The recent snowy weather has brought back some childhood memories for me, of happy and exciting times, but also of cold times, and of the comfort of returning home to a warm fire and a hot drink.
That feeling of warmth, comfort and safety is one that I think we all need at times, though of course we will find it in different places and in different ways. For many of us, that place will be at home, even though peace may be hard to find until the kids are asleep. For others of us, home will not be a safe environment. If we are experiencing a lot of conflict or even violence in our home life, for example, we may only feel safe and relaxed when we’re at work, or in church, or the pub, or when we are taking the dog for a walk.
Sometimes we get that feeling of safety from others – typically from friends or family, maybe from pets or other loved ones. Sometimes it is when we are on our own that we feel most secure.

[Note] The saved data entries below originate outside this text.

Al 1.103 0.159 -1.244
Bi 9.267 2.451 -1.159
Bi 3.991 2.495 -1.121
Bi 14.469 7.488 -1.078
Bi 9.359 7.608 -1.033
O 11.226 3.575 -0.786
O 5.965 3.555 -0.669
O 5.966 8.593 -0.735
O 11.221 8.61 -0.608
O 7.505 1.116 -0.372
O 2.211 1.227 -0.357
O 12.712 6.24 -0.35
O 7.529 6.011 -0.126

Al in place of one O atom (Al17Bi16O47, charge -2, atomic moments summing to 0.8 μB), loosely relaxed in r2SCAN+rVV10:
80
Lattice="10.625 0 0 5.3125 0 -9.8099 5.3125 10.0981 0" pbc="T T T"
O 13.871 4.135 -9.708
O 11.125 4.376 -9.697
O 19.078 8.96 -9.514
O 13.827 8.837 -9.441
O 15.172 1.495 -9.059
O 15.401 6.554 -9.145
Al 9.695 2.03 -9.05
O 9.941 6.658 -9.046
O 8.692 3.503 -8.918
Bi 6.668 2.349 -8.679
Bi 12.017 7.731 -8.717
Bi 17.343 7.66 -8.709
Bi 12.162 2.701 -8.482
Al 9.63 4.971 -8.514
Al 14.686 5.084 -8.461
Al 14.463 0.017 -8.387
Al 14.363 9.944 -8.159
O 13.018 0.477 -7.488
O 15.959 4.373 -7.426
O 13.356 5.547 -7.355
O 8.042 5.616 -7.441
O 10.303 9.329 -7.291
O 12.826 9.946 -7.333
O 15.763 9.288 -7.225
O 10.636 4.43 -7.114
Al 6.67 5.049 -6.458
Al 12.05 5.048 -6.261
Al 17.152 10.011 -6.303
Bi 14.578 2.605 -6.101
Bi 9.283 7.41 -6.106
Al 11.574 9.83 -6.053
Bi 9.312 2.601 -5.964
Bi 14.521 7.561 -5.95
O 16.53 6.407 -5.589
O 5.86 1.389 -5.536
O 11.176 1.355 -5.51
O 11.364 6.48 -5.485
O 18.067 8.71 -5.474
O 7.424 3.836 -5.413
O 12.766 3.758 -5.302
O 12.786 8.853 -5.094
O 10.23 8.909 -4.682
O 3.16 1.191 -4.6
O 4.744 3.847 -4.508
O 15.435 8.789 -4.45
O 8.546 1.395 -4.283
O 10.082 3.732 -4.321
O 8.659 6.452 -4.19
O 13.894 6.454 -4.103
Bi 12.008 2.408 -3.781
Bi 6.592 2.609 -3.833
Bi 6.632 7.5 -3.84
Bi 11.943 7.539 -3.681
Al 9.29 10.023 -3.664
Al 14.564 10.053 -3.551
Al 9.269 4.99 -3.395
Al 14.645 5.011 -3.37
O 5.371 0.399 -2.568
O 10.659 0.466 -2.586
O 8.009 9.383 -2.559
O 7.896 4.33 -2.456
O 5.402 5.542 -2.386
O 13.332 9.416 -2.416
O 13.321 4.417 -2.338
O 10.588 5.474 -2.323
Bi 4.071 2.231 -1.79
Al 6.665 10.051 -1.53
Al 6.749 0.043 -1.39
Al 11.99 5.013 -1.339
Al 6.739 5.055 -1.232
Bi 9.361 2.605 -1.101
Bi 9.39 7.63 -1.124
Bi 14.671 7.606 -1.106
O 1.845 1.396 -0.705
O 7.361 1.581 -0.708
O 7.421 6.619 -0.718
O 12.676 6.494 -0.633
O 5.841 8.893 -0.481
O 11.181 8.954 -0.418
O 11.283 3.793 -0.301

Bi in place of one O atom (Al16Bi17O47, charge +1), loosely relaxed in r2SCAN+rVV10:
80
Lattice="10.625 0 0 5.3125 0 -9.8099 5.3125 10.0981 0" pbc="T T T"
O 15.226 6.239 -9.425
O 10.123 6.252 -9.404
O 10.034 1.253 -9.346
O 15.356 1.309 -9.339
O 13.769 3.702 -9.181
O 13.829 8.68 -9.199
O 8.534 3.673 -9.147
O 19.305 8.63 -9.121
Al 13.704 5.435 -8.987
Bi 11.725 7.766 -8.75
Bi 11.881 2.425 -8.695
Bi 6.636 2.471 -8.679
Bi 17.24 7.49 -8.573
Al 14.521 0.06 -8.415
Al 9.347 5.05 -8.372
Al 14.561 10.085 -8.398
O 12.856 5.971 -7.52
O 13.188 0.645 -7.401
O 7.963 0.629 -7.346
O 10.606 4.362 -7.333
O 15.894 9.542 -7.34
O 10.564 9.74 -7.309
Bi 15.888 5.056 -7.218
O 8.348 5.948 -7.192
Al 6.657 0.068 -6.285
Al 11.881 5.058 -6.322
Al 17.256 10.079 -6.323
Bi 14.518 7.633 -6.108
Bi 9.38 2.42 -5.984
Bi 14.607 2.47 -6
Bi 9.498 7.781 -5.977
Al 7.587 5.399 -5.692
O 12.72 3.707 -5.528
O 12.525 8.66 -5.544
O 18.013 8.674 -5.542
O 7.545 3.678 -5.449
O 5.89 1.338 -5.344
O 11.228 1.261 -5.341
O 16.665 6.148 -5.275
O 11.119 6.272 -5.295
O 8.59 6.239 -4.493
O 13.86 6.318 -4.517
O 8.491 1.21 -4.438
O 3.209 1.272 -4.362
O 4.731 3.631 -4.255
O 15.353 8.704 -4.267
O 10.059 3.621 -4.237
O 10.042 8.675 -4.071
Bi 6.68 2.529 -3.77
Bi 12.012 2.546 -3.778
Bi 12.033 7.468 -3.755
Bi 6.591 7.662 -3.759
Al 14.634 5.073 -3.52
Al 4.005 0.044 -3.405
Al 9.301 0.008 -3.446
Al 9.388 5.044 -3.419
O 10.597 0.745 -2.461
O 5.283 5.772 -2.469
O 7.925 9.553 -2.465
O 5.299 0.719 -2.384
O 7.971 4.593 -2.435
O 13.288 4.612 -2.442
O 10.664 5.748 -2.416
O 13.272 9.532 -2.437
Al 1.268 0.045 -1.462
Al 6.544 5.051 -1.464
Al 11.931 5.041 -1.366
Al 11.928 10.091 -1.416
Bi 9.333 7.658 -1.155
Bi 3.933 2.533 -1.102
Bi 9.255 2.528 -1.093
Bi 14.47 7.479 -1.096
O 5.854 8.65 -0.851
O 5.888 3.609 -0.665
O 11.213 3.606 -0.626
O 11.203 8.656 -0.649
O 2.106 1.232 -0.473
O 7.441 1.199 -0.427
O 7.347 6.233 -0.378
O 12.702 6.238 -0.321

Bi in place of one O atom (Al16Bi17O47, charge +3), loosely relaxed in r2SCAN+rVV10:
80
Lattice="10.625 0 0 5.3125 0 -9.8099 5.3125 10.0981 0" pbc="T T T"
O 15.486 1.212 -9.521
O 10.124 6.234 -9.397
O 10.134 1.278 -9.312
O 8.536 3.635 -9.181
O 13.955 3.652 -9.165
O 15.346 6.279 -9.233
O 19.21 8.549 -9.185
O 13.791 8.693 -9.189
Al 13.873 5.386 -8.943
Al 14.29 0.115 -8.775
Bi 6.616 2.509 -8.765
Bi 11.932 2.465 -8.682
Bi 11.746 7.678 -8.747
Bi 17.246 7.452 -8.612
Al 9.147 0.076 -8.469
Al 9.237 5.06 -8.414
O 12.97 0.495 -7.588
O 7.811 0.794 -7.522
O 12.971 5.807 -7.479
O 8.023 5.84 -7.355
O 10.414 9.82 -7.362
O 10.483 4.432 -7.309
O 15.609 9.572 -7.238
Al 6.657 0.046 -6.441
Al 17.046 10.07 -6.38
Bi 14.869 4.064 -6.335
Al 11.766 5.123 -6.322
Bi 14.608 7.626 -6.112
Bi 9.374 2.533 -6.033
Bi 9.364 7.837 -6.024
Bi 3.865 1.203 -5.852
Al 7.355 5.432 -5.779
O 12.664 8.717 -5.688
O 7.371 3.696 -5.568
O 11.387 1.446 -5.48
O 12.809 3.903 -5.548
O 17.96 8.807 -5.532
O 11.094 6.448 -5.38
O 16.544 6.385 -5.424
O 6.011 1.208 -5.3
O 8.462 6.262 -4.61
O 10.109 3.839 -4.471
O 13.889 6.427 -4.391
O 15.369 8.84 -4.412
O 8.619 1.411 -4.314
O 4.807 3.848 -4.279
O 9.978 8.789 -4.178
Bi 6.692 2.546 -3.801
Bi 12.032 2.667 -3.775
Bi 12.031 7.622 -3.838
Bi 6.561 7.724 -3.793
O 3.327 1.511 -3.69
Al 9.41 5.157 -3.532
Al 9.383 0.082 -3.445
Al 14.676 5.178 -3.407
Al 4.049 0.002 -3.128
O 10.777 0.736 -2.528
O 8.075 4.621 -2.483
O 10.733 5.804 -2.524
O 13.368 4.577 -2.397
O 5.398 5.816 -2.43
O 13.42 9.552 -2.387
O 5.455 0.645 -2.276
O 8.028 9.404 -2.221
Al 6.67 5.047 -1.476
Al 1.306 0.029 -1.363
Al 11.954 5.066 -1.44
Al 12.074 10.041 -1.328
Bi 9.308 2.55 -1.168
Bi 4.02 2.539 -1.117
Bi 14.5 7.451 -1.137
Bi 9.353 7.647 -1.079
O 11.236 3.586 -0.805
O 5.819 8.647 -0.759
O 6.064 3.558 -0.727
O 11.278 8.637 -0.581
O 2.193 1.249 -0.415
O 7.466 6.186 -0.324
O 12.711 6.206 -0.329
O 7.648 1.052 -0.244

We differ from each other too, in how much we seek this feeling. For some, a few minutes sitting down with a cup of tea or a cigarette may be enough – others will seek that feeling far more, sometimes seeking out the familiar and comfortable by way of set routines that may, in extreme cases, become obsessive. At the other end of the scale we might seek excitement to mask our lack of security – and however we do this, there is a danger that this behaviour too can become obsessive and addictive.
Getting this right can seem difficult and complicated but, in part at any rate, we can trust our instincts. If you feel like curling up on the sofa and watching a movie on TV, then why not? It’s probably what you need just now. But it’s important as well to listen to other people who are close to you. Do they feel you are spending too much time on your own, or are drinking too much? Or are we badgering them too much for their company when they want time on their own?
It’s not about getting it right all the time, of course, but about it being good enough, for yourself and for others. And by talking about it, we stand more chance of doing that.